I think you are thinking about the Hotel which was moved to the highway back after they shut down the railroad part of Healy which is so depressing but that was in the early 80s and instead of tearing down the hotel they moved it to the Richardson HWY. Tri-Valley you actually have to turn off the highway and go down the road a bit.

It is so funny to think we were growing up in the same areas at some of the same time frames and would meet each other though the internet when we live thousands of miles away. Life is weird! :)

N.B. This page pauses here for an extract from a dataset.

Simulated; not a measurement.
{"formula": "Cu2MnGeS4", "space_group": "I-42m", "property": "lattice thermal conductivity", "of": {"temperature_K": 300}, "method": {"name": "the phonons' Boltzmann equation with three-phonon, four-phonon and isotope scattering but none by spins, and wave-like tunnelling between branches, on forces from r²SCAN", "program": "The DFT code, phono3py 4.13 and FourPhonon 1.3, with our own scripts for the force constants", "known_error": "In our test of r²SCAN near 300 K on 44 crystals that are bonded in three dimensions, it lay typically 13% above single crystals' measured values and 50% above polycrystals', and one in ten was off by a factor of 2. None of those was a metal or a magnet, or held hydrogen."}, "notes": ["The crystal is taken as perfectly ordered, and any mixing of its elements on one kind of site, as in a solid solution, would usually lower the conductivity, and greatly if their masses differ widely.", "The conductivity is a mean over directions, for the perfect lattice as it is at 0 K, whether or not that survives to this temperature.", "The force constants were fitted to the forces in 68 randomly displaced supercells, with Born charges found by perturbation theory with PBEsol+U, on the crystal as relaxed in that, with a U of 3.9 eV on Mn.", "The strongest bonds set the cubic forces' share, which says little of a loosely held atom.", "The carriers' medians are weighted by the heat that each mode carries, and that of the free path needn't be the product of the other two. These medians follow whichever modes still carry the heat, so more scattering can raise them.", "Branches are counted from the lowest at each wavevector.", "The phonons' mesh has 1,210 wavevectors, and a listed mode's share of the heat is that of all its equivalent wavevectors together. The modes nearest Γ also stand for the longer waves that the mesh misses, so their shares, and those of the lowest frequencies, depend on the mesh. The four-phonon rates are sampled at random, so the lifetime and share of a mode that is scattered mostly that way can be far off.", "Tunnelling between branches is in the conductivity, and is left out of the shares of the heat and of the medians.", "The heat capacity and the diffusivity too are the vibrations' alone.", "Wavevectors q are in the reciprocal axes of the conventional cell.", "The remaining notes are on the crystal's structure and ground state.", "r²SCAN can choose the wrong magnetic order, or give one to a crystal that really has none."], "caution": "The crystal's structure or ground state is in some doubt; see the notes after the results.", "values": {"conductivity_W_per_m_K": 6.7, "conductivity_by_axis_W_per_m_K": {"a": 6.9, "b": 6.9, "c": 6.5}, "isotopically_pure_conductivity_W_per_m_K": 6.8, "conductivity_in_100_nm_grains_W_per_m_K": 3.1, "conductivity_by_axis_within_one_100_nm_grain_W_per_m_K": {"a": 3.3, "b": 3.3, "c": 2.8}, "frequency_below_which_heat_is_carried_in_100_nm_grains_cm-1": {"50%": 52, "90%": 115}, "percent_of_heat_by_the_lowest_three_branches_in_100_nm_grains": 81, "lattice_thermal_diffusivity_mm2_per_s": 3.4, "isochoric_heat_capacity_MJ_per_m3_K": 1.97, "heat_carriers": {"median_free_path_nm": 120, "median_speed_km_per_s": 2.5, "median_lifetime_ps": 44, "percent_of_heat_capacity_that_carries_half_the_heat": 0.51}, "frequency_below_which_heat_is_carried_cm-1": {"50%": 42, "90%": 71}, "percent_of_heat_by_frequency_cm-1": {"0 to 20": 16, "20 to 40": 32, "40 to 60": 34, "60 to 80": 9, "80 to 100": 3, "100 to 120": 2, "over 120": 4}, "percent_of_heat_by_branch": {"1": 35, "2": 33, "3": 23, "4": 1, "5": 1, "6": 2, "7 to 24": 6}, "modes_that_carry_the_most_heat": [{"branch": 3, "at": "q = (1/11, 0, 0)", "equivalent_wavevectors": 4, "frequency_cm-1": 28, "speed_km_per_s": 4.9, "lifetime_ps": 95, "percent_of_heat": 5.4}, {"branch": 2, "at": "q = (1/11, 0, 0)", "equivalent_wavevectors": 4, "frequency_cm-1": 18, "speed_km_per_s": 3.0, "lifetime_ps": 230, "percent_of_heat": 5.1}, {"branch": 3, "at": "q = (1/11, 0, 1/5)", "equivalent_wavevectors": 8, "frequency_cm-1": 45, "speed_km_per_s": 5.0, "lifetime_ps": 42, "percent_of_heat": 4.6}, {"branch": 1, "at": "q = (1/11, 0, 0)", "equivalent_wavevectors": 4, "frequency_cm-1": 16, "speed_km_per_s": 2.9, "lifetime_ps": 170, "percent_of_heat": 3.5}, {"branch": 3, "at": "q = (1/11, 1/11, 0)", "equivalent_wavevectors": 4, "frequency_cm-1": 43, "speed_km_per_s": 5.1, "lifetime_ps": 61, "percent_of_heat": 3.4}, {"branch": 1, "at": "q = (1/11, 0, 1/5)", "equivalent_wavevectors": 8, "frequency_cm-1": 18, "speed_km_per_s": 2.1, "lifetime_ps": 170, "percent_of_heat": 3.3}, {"branch": 3, "at": "q = (0, 0, 1/5)", "equivalent_wavevectors": 2, "frequency_cm-1": 31, "speed_km_per_s": 4.8, "lifetime_ps": 90, "percent_of_heat": 2.9}, {"branch": 2, "at": "q = (1/11, 0, 1/5)", "equivalent_wavevectors": 8, "frequency_cm-1": 27, "speed_km_per_s": 3.0, "lifetime_ps": 63, "percent_of_heat": 2.6}], "heat_capacity_weighted_anharmonic_linewidth_percent_of_frequency": 2.6, "cubic_forces_at_classical_thermal_displacements_percent_of_harmonic": 21, "four_phonon_percent_of_heat_carrying_phonons_scattering": 17, "tunnelling_percent_of_conductivity": 3}, "structure": {"cell": {"a": 5.39, "c": 10.455}, "sites": [["Cu", "4d", 0, 0.5, 0.25], ["Mn", "2a", 0, 0, 0], ["Ge", "2b", 0, 0, 0.5], ["S", "8i", 0.2364, 0.2364, 0.3712]], "relaxed_in": "r²SCAN", "starting_structure": "a calculated one from the Alexandria database"}, "ground_state": {"method": "r²SCAN", "program": "dft", "energy_above_hull_meV_per_atom": 0, "magnetic_order": "antiferromagnetic"}, "notes_on_the_results": {"notes": ["The forces are those of the antiferromagnetic state that was calculated, at 0 K. Its spins then have less symmetry than the crystal, so the fit averages the force constants over their domains, and misses the harmonic forces by 0.9%. Heat that the spins carry is left out, and so is their scattering of phonons. That scattering would lower the lattice's part, above all where the spins are disordered. In our test at 300 K, MnF₂, MnO and MnTe, and NiO and Fe₂O₃ with a U, came out at 0.7 to 1.4 times their measured conductivities, but Cr₂O₃ at 3.4 times.", "The conductivity would be 21% higher without four-phonon scattering, and unchanged in the relaxation-time approximation.", "Our own correction for the longest sound waves, which phono3py's mesh samples poorly, gives 15% of the conductivity.", "The grains' walls are taken to scatter every phonon. The conductivity in grains includes 0.16 W/(m K) of tunnelling, which was calculated again with the walls' scattering added to the modes' widths. The values by axis within one grain include tunnelling.", "By the fitted force constants, the lowest optical mode at Γ is 77 cm⁻¹, moving the atoms mostly perpendicular to c, with 43% of its kinetic energy on Cu, 30% on Mn and 21% on S; and the lowest mode of the waves that double the cell, at q = (1/2, 1/2, 0), is 57 cm⁻¹, moving the atoms mostly perpendicular to c, with 77% of its kinetic energy on Cu and 23% on S. A mode can be low because its atoms are heavy, so these shares needn't show which atom is held most loosely.", "A separate calculation of its harmonic spectrum, by frozen waves, found no imaginary mode at its own wavevectors.", "The remaining notes are on the crystal's structure and ground state.", "Without a U, the gap in r²SCAN of a compound with moments on an open d shell can be several times too narrow."]}, "run_times": {"this_property": ["Drawing of randomly displaced supercells: 2 s on 4 vCPUs (AMD EPYC).", "r²SCAN single point, 72 runs (spin-polarised): from 15 s (48 atoms, 6 k-points) to 1.9 min (80 atoms, 12 k-points) on 16 vCPUs (AMD EPYC), summing to 47 min.", "PBEsol+U single point (16 atoms, 30 k-points, spin-polarised): 16 s on 4 vCPUs (AMD EPYC).", "PBEsol+U single point, 2 runs (16 atoms, spin-polarised): 11 s (144 k-points) and 24 s (160 k-points) on 16 vCPUs (AMD EPYC).", "PBEsol+U relaxation (16 atoms, 64 k-points, spin-polarised, 5 steps): 20 s on 16 vCPUs (AMD EPYC).", "PBEsol+U single point with band energies, 2 runs (16 atoms, 144 k-points, spin-polarised): 16 s (bands at 5 k-points) and 50 s (bands at 141 k-points) on 16 vCPUs (AMD EPYC).", "PBEsol+U DFPT permittivity and Born charges with their ground state (16 atoms, 144 k-points, further k-points of its own for the field's response, spin-polarised): 3.6 min on 16 vCPUs (AMD EPYC).", "phono3py and FourPhonon, phonon Boltzmann transport with three-phonon scattering and randomly sampled four-phonon processes, after a fit of force constants to given forces (8 atoms, 1,210 three-phonon q-points): 6.8 min on 16 vCPUs (AMD EPYC).", "Together these used 16 vCPU-hours."]}}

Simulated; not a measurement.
{"material": "amorphous La₂Hf₂O₇", "defect": "Mo in place of Hf", "method": "These results are calculated by density functional theory, in the hybrid HSE06 unless a key names another functional. The film is modelled by 6 periodic cells, with no surface, which were chosen from 8 for a low energy and a wide gap. First the learned potential PET-MAD-S 1.6 quenched them from the melt at about 80 K/ps, with springs to keep hot anions from pairing. r²SCAN then aged each by keeping whichever of over 100 local disturbances lowered it, and r²SCAN+rVV10 relaxed it to zero stress. Plain r²SCAN then relaxed its atoms once more. Each site is a random Hf atom of a cell. The film only relaxes about the defect, and isn't melted or annealed with it, so an impurity that was there during growth may be bonded otherwise. Our plane-wave PAW DFT code relaxed each charge at fixed volume and spin, first in r²SCAN (500 eV) from distorted starts and from the neighbouring charges' structures, and then in HSE06 (450 eV) from the best of those, at Γ. Spin–orbit coupling and zero-point motion are left out. Charged cells have Kumagai and Oba's correction, and vertical levels that of Gake et al., both in our own code, with the film's dielectric constants from perturbation theory in r²SCAN, at Γ in one to three of its cells.", "known_error": "In our tests, mostly on vacancies, H and main-group guests in oxides and nitrides, a site's thermodynamic level in HSE06 moved by 0.05 eV in VASP at the same structures (root mean square), by 0.2 in a cell four times as large, and by 0.2 with 60% more starts, which moved a mean of six sites by 0.1. Most hardly moved, and a few by 1 eV or more. Those starts moved HSE06's vertical levels by 0.4 eV, and formation energies in both HSE06 and r²SCAN by 0.2, apart from two sites in Si₃N₄. Where we compared them, HSE06's gaps of such cells lay from about 1.5 eV under measured ones (SiO₂ and AlN) to about 1 over (Nb₂O₅), so whether a level near an edge is in a real film's gap isn't settled.", "check_against_measurements": "In HSE06, eleven vertical levels in amorphous oxides were 0.9 eV from measured absorption, photoemission and detrapping energies (root mean square), which misses our bar of 0.6, though an absorption also has the attraction that these leave out. The error in a change was 1.2 eV, against 2.1 for predicting none. HSE06's thermodynamic levels in two silicate glasses failed against redox potentials in melts: under 80% of pairs were in order, and changes were worse than predicting none. A melt compensates each charge and these cells don't, and the errors follow the defect's charge, by about 1 eV for each unit.", "definitions": "A level is the Fermi level at which two relaxed charges are equal in energy, whatever barrier lies between them. A vertical level keeps the atoms of its first charge, and has no attraction between electron and hole. Each method's edges are its own highest filled and lowest empty levels of the same cell with nothing added. They can be tail states, and they and the film's own traps can lie on the miscoordinated atoms that a fast quench leaves. U is the level at which a charge gains an electron less that at which it loses one. It is given only at sites where every carrier is on or beside the defect, and the spin on the Mo changes in both steps with no bond between anions made or broken, so its mean needn't be the difference of the mean levels. A carrier counts as spread if under about half of it lies in a sphere of 15 atoms' volume. So small a cell can't hold a shallow, hydrogen-like state. A state with no unpaired electron is spin-restricted. Each method has its own state of each charge, which is the lowest that it found, except that one with a spread carrier has to be 0.7 eV lower to count, and one with a carrier trapped elsewhere 0.5 eV. Charges that weren't tried can be lower, as the film itself can trap further carriers. A bond is any contact within 0.45 Å of the covalent radii's sum that no third atom bridges at over 80°. Formation energies have the Fermi level at the method's own valence edge, and exchange atoms with bcc Mo and hcp Hf. They leave out what the glass itself gained, where undoing the defect shows a gain. If the Mo held all the change, its formal valence would be the charge plus 4. An atom's spin or share is that in its Voronoi cell.", "charges_tried": ["+2", "+1", "0", "−1"], "site": "4 of 6", "place_angstrom": [2.85, 4.09, 6.02], "bonds_of_the_Hf_that_was_there_in_r2scan": "O at 2.04, O at 2.06, O at 2.06, O at 2.06, O at 2.12, O at 2.25 Å", "the_host_cells_atoms_by_number_of_bonds_in_r2scan": {"Hf": {"5": 1, "6": 17, "7": 2}, "La": {"6": 4, "7": 8, "8": 8}, "O": {"3": 20, "4": 45, "5": 5}}, "structure_before_relaxing_made_from_the_r2scan_host": {"lattice_angstrom": [[12.115, -0.033, -0.214], [-0.045, 11.335, 0.431], [-0.214, 0.438, 11.78]], "positions_angstrom": {"Hf1": [11.78, 10.47, 8.44], "Hf2": [11.48, 3.93, 7.73], "Hf3": [9.58, 3.86, 5.01], "Hf4": [0.79, 9.04, 11.22], "Hf5": [7.45, 6.61, 6.14], "Hf6": [3.9, 0.92, 6.34], "Hf7": [0.33, 4.53, 2.94], "Hf8": [9.49, 1.21, 7.01], "Hf9": [3.72, 2.42, 3.08], "Hf10": [0.78, 6.91, 5.06], "Hf11": [2.95, 10.09, 8.84], "Hf12": [5.0, 4.72, 8.55], "Hf13": [10.8, 7.06, 7.2], "Hf14": [3.25, 10.85, 0.73], "Hf15": [1.59, 2.28, 0.96], "Hf16": [5.7, 8.06, 9.37], "Hf17": [6.61, 2.56, 7.28], "Hf18": [8.45, 10.87, 1.61], "Hf19": [7.06, 6.31, 0.39], "La20": [6.86, 10.0, 6.96], "La21": [9.32, 9.34, 10.6], "La22": [10.02, 10.01, 4.84], "La23": [6.19, 8.54, 3.3], "La24": [4.07, 7.78, 6.28], "La25": [6.25, 0.02, 9.93], "La26": [6.33, 4.81, 3.33], "La27": [10.46, 1.84, 10.33], "La28": [0.29, 1.5, 4.88], "La29": [9.88, 6.97, 2.95], "La30": [3.67, 7.39, 0.85], "La31": [7.24, 1.2, 3.9], "La32": [8.31, 4.99, 9.38], "La33": [9.49, 2.85, 1.51], "La34": [5.47, 3.1, 11.91], "La35": [1.91, 6.31, 9.0], "La36": [11.8, 10.57, 1.74], "La37": [2.81, 10.19, 4.06], "La38": [11.21, 5.88, 11.34], "La39": [2.29, 2.3, 9.07], "O40": [7.58, 1.0, 8.11], "O41": [5.24, 6.16, 1.79], "O42": [2.29, 2.12, 6.02], "O43": [8.21, 2.67, 5.99], "O44": [6.75, 4.71, 7.19], "O45": [4.05, 3.92, 4.35], "O46": [6.97, 4.8, 12.55], "O47": [9.63, 3.07, 8.34], "O48": [9.87, 9.27, 2.55], "O49": [8.52, 11.35, 6.06], "O50": [7.59, 1.73, 12.24], "O51": [6.16, 7.61, 7.41], "O52": [1.59, 9.38, 1.24], "O53": [10.88, 2.55, 6.19], "O54": [3.54, 2.99, 1.12], "O55": [4.48, 3.05, 7.15], "O56": [9.78, 11.3, 12.07], "O57": [3.11, 10.34, 6.75], "O58": [7.2, 10.55, 3.19], "O59": [10.81, 5.15, 6.13], "O60": [11.02, 7.76, 5.17], "O61": [11.36, 5.74, 8.77], "O62": [7.73, 6.93, 2.14], "O63": [3.67, 7.91, 8.76], "O64": [8.89, 6.51, 7.61], "O65": [11.16, 8.19, 11.64], "O66": [5.08, 9.94, 8.79], "O67": [8.05, 8.41, 5.41], "O68": [10.08, 0.16, 8.59], "O69": [0.92, 4.24, 1.02], "O70": [11.79, 10.57, 10.49], "O71": [5.17, 9.45, 5.15], "O72": [1.14, 8.99, 9.14], "O73": [6.03, 5.98, 9.76], "O74": [3.68, 5.57, 7.15], "O75": [4.15, 9.44, 2.09], "O76": [1.37, 4.11, 7.54], "O77": [9.55, 0.65, 2.72], "O78": [3.93, 0.82, 4.26], "O79": [6.22, 3.16, 9.29], "O80": [11.11, 11.31, 6.64], "O81": [1.38, 11.53, 8.6], "O82": [5.44, 8.06, 11.37], "O83": [8.5, 6.93, 11.04], "O84": [0.31, 10.76, 4.24], "O85": [9.7, 4.05, 11.02], "O86": [10.61, 5.0, 1.75], "O87": [2.54, 0.59, 1.94], "O88": [2.93, 9.93, 10.95], "O89": [0.16, 6.55, 3.17], "O90": [1.44, 4.99, 4.81], "O91": [0.82, 7.02, 7.06], "O92": [1.57, 7.12, 11.24], "O93": [8.52, 5.58, 4.7], "O94": [7.6, 9.7, 0.21], "O95": [7.38, 9.25, 9.27], "O96": [3.92, 0.7, 8.39], "O97": [11.09, 3.34, 3.69], "O98": [11.78, 1.6, 0.8], "O99": [5.69, 2.5, 2.6], "O100": [1.88, 1.43, 11.23], "O101": [4.89, 11.77, 0.14], "O102": [10.6, 8.78, 8.16], "O103": [5.83, 6.6, 4.84], "O104": [2.37, 7.94, 4.63], "O105": [1.59, 2.78, 3.08], "O106": [3.48, 4.38, 9.75], "O107": [12.21, 2.99, 9.39], "O108": [5.9, 1.05, 6.05], "O109": [8.31, 3.3, 3.45], "Mo110": [2.85, 4.09, 6.02]}}, "gap_in_hse06_ev": 5.4, "gap_in_r2scan_ev": 4.3, "levels": [{"charges": "+2/+1", "above_valence_edge_in_hse06_ev": 2.14, "below_conduction_edge_in_hse06_ev": 3.26, "above_valence_edge_in_r2scan_ev": 1.65}, {"charges": "+1/0", "above_valence_edge_in_hse06_ev": 2.79, "below_conduction_edge_in_hse06_ev": 2.61, "above_valence_edge_in_r2scan_ev": 2.16}, {"charges": "0/−1", "above_valence_edge_in_hse06_ev": 3.34, "below_conduction_edge_in_hse06_ev": 2.06, "above_valence_edge_in_r2scan_ev": 2.71}], "vertical_levels": [{"from_charge": "+2", "to_charge": "+1", "above_valence_edge_in_hse06_ev": 3.22, "below_conduction_edge_in_hse06_ev": 2.18}, {"from_charge": "+1", "to_charge": "+2", "above_valence_edge_in_hse06_ev": 1.09, "below_conduction_edge_in_hse06_ev": 4.31}, {"from_charge": "+1", "to_charge": "0", "above_valence_edge_in_hse06_ev": 4.01, "below_conduction_edge_in_hse06_ev": 1.39}, {"from_charge": "0", "to_charge": "+1", "above_valence_edge_in_hse06_ev": 1.62, "below_conduction_edge_in_hse06_ev": 3.78}, {"from_charge": "0", "to_charge": "−1", "above_valence_edge_in_hse06_ev": 4.81, "below_conduction_edge_in_hse06_ev": 0.6}, {"from_charge": "−1", "to_charge": "0", "above_valence_edge_in_hse06_ev": 2.08, "below_conduction_edge_in_hse06_ev": 3.32}], "u_by_charge_in_hse06_ev": {"+1": 0.65, "0": 0.55}, "gained_by_the_glass_itself_in_r2scan_ev": 0.02, "states_in_hse06": [{"charge": "+2", "unpaired_electrons": 0, "lowest_of_the_charges_tried_at_fermi_levels": "below 2.14 eV", "formation_energy_in_r2scan_ev": 1.74, "correction_included_in_hse06_ev": 0.06, "bonds_of_the_added_Mo": "O at 1.78, O at 1.84, O at 1.84, O at 1.91, O at 1.93, O at 2.25 Å", "unpaired_electrons_tried_in_either_method": [0], "starts": {"HSE06": 1, "r²SCAN": 11}, "largest_force_ev_per_angstrom": 0.017, "relaxed_positions_of_atoms_that_moved_over_0.15_angstrom": {"Hf11": [2.82, 10.27, 8.76], "Hf12": [5.0, 4.9, 8.61], "La25": [6.4, 0.19, 10.09], "La27": [10.69, 1.8, 10.31], "La35": [1.88, 6.1, 9.16], "La39": [2.43, 2.26, 9.14], "O42": [2.31, 2.2, 5.86], "O45": [3.87, 3.82, 4.48], "O47": [9.77, 3.03, 8.38], "O51": [6.33, 7.6, 7.43], "O57": [2.89, 10.57, 6.64], "O63": [4.06, 6.79, 8.79], "O66": [4.52, 9.25, 8.35], "O73": [6.24, 5.95, 9.91], "O74": [3.68, 5.33, 6.81], "O76": [1.48, 3.99, 7.39], "O81": [1.29, 11.69, 8.59], "O89": [0.17, 6.46, 3.32], "O90": [1.54, 4.93, 4.92], "O91": [0.85, 6.89, 7.19], "O95": [7.09, 9.5, 9.28], "O96": [4.09, 0.59, 8.34], "O104": [2.34, 7.97, 4.82], "O107": [12.4, 3.13, 9.37]}}, {"charge": "+1", "unpaired_electrons": 1, "carriers": "on or beside the defect", "lowest_of_the_charges_tried_at_fermi_levels": "above 2.14 eV and below 2.79 eV", "formation_energy_in_r2scan_ev": 3.4, "correction_included_in_hse06_ev": -0.04, "bonds_of_the_added_Mo": "O at 1.78, O at 1.92, O at 1.93, O at 1.95, O at 2.06, O at 2.29 Å", "atoms_with_most_spin": [{"atom": "Mo110", "spin": 0.77}], "unpaired_electrons_tried_in_either_method": [1], "starts": {"HSE06": 1, "r²SCAN": 14}, "largest_force_ev_per_angstrom": 0.044, "relaxed_positions_of_atoms_that_moved_over_0.15_angstrom": {"Hf11": [2.82, 10.29, 8.75], "Hf12": [4.99, 4.9, 8.59], "La25": [6.42, 0.18, 10.1], "La35": [1.87, 6.1, 9.11], "O42": [2.32, 2.22, 5.87], "O50": [7.53, 1.64, 12.13], "O51": [6.32, 7.61, 7.43], "O57": [2.91, 10.58, 6.64], "O63": [4.05, 6.8, 8.79], "O66": [4.52, 9.27, 8.36], "O73": [6.24, 5.95, 9.9], "O74": [3.7, 5.36, 6.79], "O81": [1.28, 11.69, 8.56], "O95": [7.1, 9.49, 9.29], "O96": [4.06, 0.62, 8.34], "O104": [2.35, 7.97, 4.8], "O107": [12.32, 3.1, 9.41]}}, {"charge": "0", "unpaired_electrons": 2, "carriers": "on or beside the defect", "lowest_of_the_charges_tried_at_fermi_levels": "above 2.79 eV and below 3.34 eV", "formation_energy_in_r2scan_ev": 5.56, "bonds_of_the_added_Mo": "O at 1.90, O at 1.97, O at 1.99, O at 2.03, O at 2.18, O at 2.21 Å", "atoms_with_most_spin": [{"atom": "Mo110", "spin": 1.56}], "unpaired_electrons_tried_in_either_method": [0, 2], "starts": {"HSE06": 1, "r²SCAN": 16}, "largest_force_ev_per_angstrom": 0.013, "relaxed_positions_of_atoms_that_moved_over_0.15_angstrom": {"Hf6": [3.9, 1.04, 6.26], "Hf11": [2.84, 10.31, 8.76], "Hf12": [4.97, 4.95, 8.57], "La25": [6.48, 0.24, 10.14], "La34": [5.35, 3.26, 11.83], "La35": [1.88, 6.13, 9.02], "O41": [5.21, 5.9, 1.57], "O46": [7.09, 4.72, 12.51], "O50": [7.64, 1.61, 11.97], "O57": [2.91, 10.58, 6.65], "O63": [4.06, 6.88, 8.93], "O66": [4.57, 9.33, 8.37], "O73": [6.25, 5.98, 9.91], "O74": [3.56, 5.48, 6.99], "O77": [9.41, 0.74, 2.69], "O81": [1.28, 11.68, 8.58], "O95": [7.14, 9.52, 9.29]}}, {"charge": "−1", "unpaired_electrons": 3, "carriers": "on or beside the defect", "lowest_of_the_charges_tried_at_fermi_levels": "above 3.34 eV", "formation_energy_in_r2scan_ev": 8.27, "correction_included_in_hse06_ev": 0.15, "bonds_of_the_added_Mo": "O at 2.08, O at 2.10, O at 2.12, O at 2.13, O at 2.14, O at 2.20 Å", "atoms_with_most_spin": [{"atom": "Mo110", "spin": 2.35}, {"atom": "O74", "spin": 0.11, "from_the_added_atom_angstrom": 2.1, "bonds": "Hf at 2.06, Mo at 2.10, La at 2.33, La at 2.56 Å"}], "unpaired_electrons_tried_in_either_method": [1, 3], "starts": {"HSE06": 1, "r²SCAN": 15}, "largest_force_ev_per_angstrom": 0.051, "relaxed_positions_of_atoms_that_moved_over_0.15_angstrom": {"Hf9": [3.73, 2.54, 3.21], "O41": [5.25, 6.33, 1.87], "O45": [4.18, 4.01, 4.41], "O87": [2.34, 0.45, 1.88]}}]}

We didn't venture to far out of neighborhoods in Anchorage so most of our roaming was in the Oceanview area and the Turnaginview neighborhood though we did take the bus once to Dimond by ourselves and one time even walked it.

When we move up there we'll be looking for homes either in that side of Anchorage or in Eagle River I think. Most of the properties in Anchorage are so packed together and we've had such a big property for so long now that it's going to be hard to adjust if we don't find something with a little bit of room. You guys definitely don't have that issue where you are at!

Ahhh, my mistake on the building!

We will definitely need to meet up once you're back in Alaska. :D I have family in Wasilla and friends in Eagle River and Anchorage, so I'm down there a couple times a year. And yeah, one of the reasons why I like living up here (Fairbanks, as opposed to Anchorage) is because the lots are bigger and it's much less crowded. I hope you're able to find something you like! If job proximity isn't an issue, you could always consider living out in the Valley ... though, of course, if you're trying to be close to your or your husband's workplace, that wouldn't do.
TYK for this glimpse into a part of the U.S. that's so distant from me (I'm in the Midwest) and for sharing a bit of your childhood.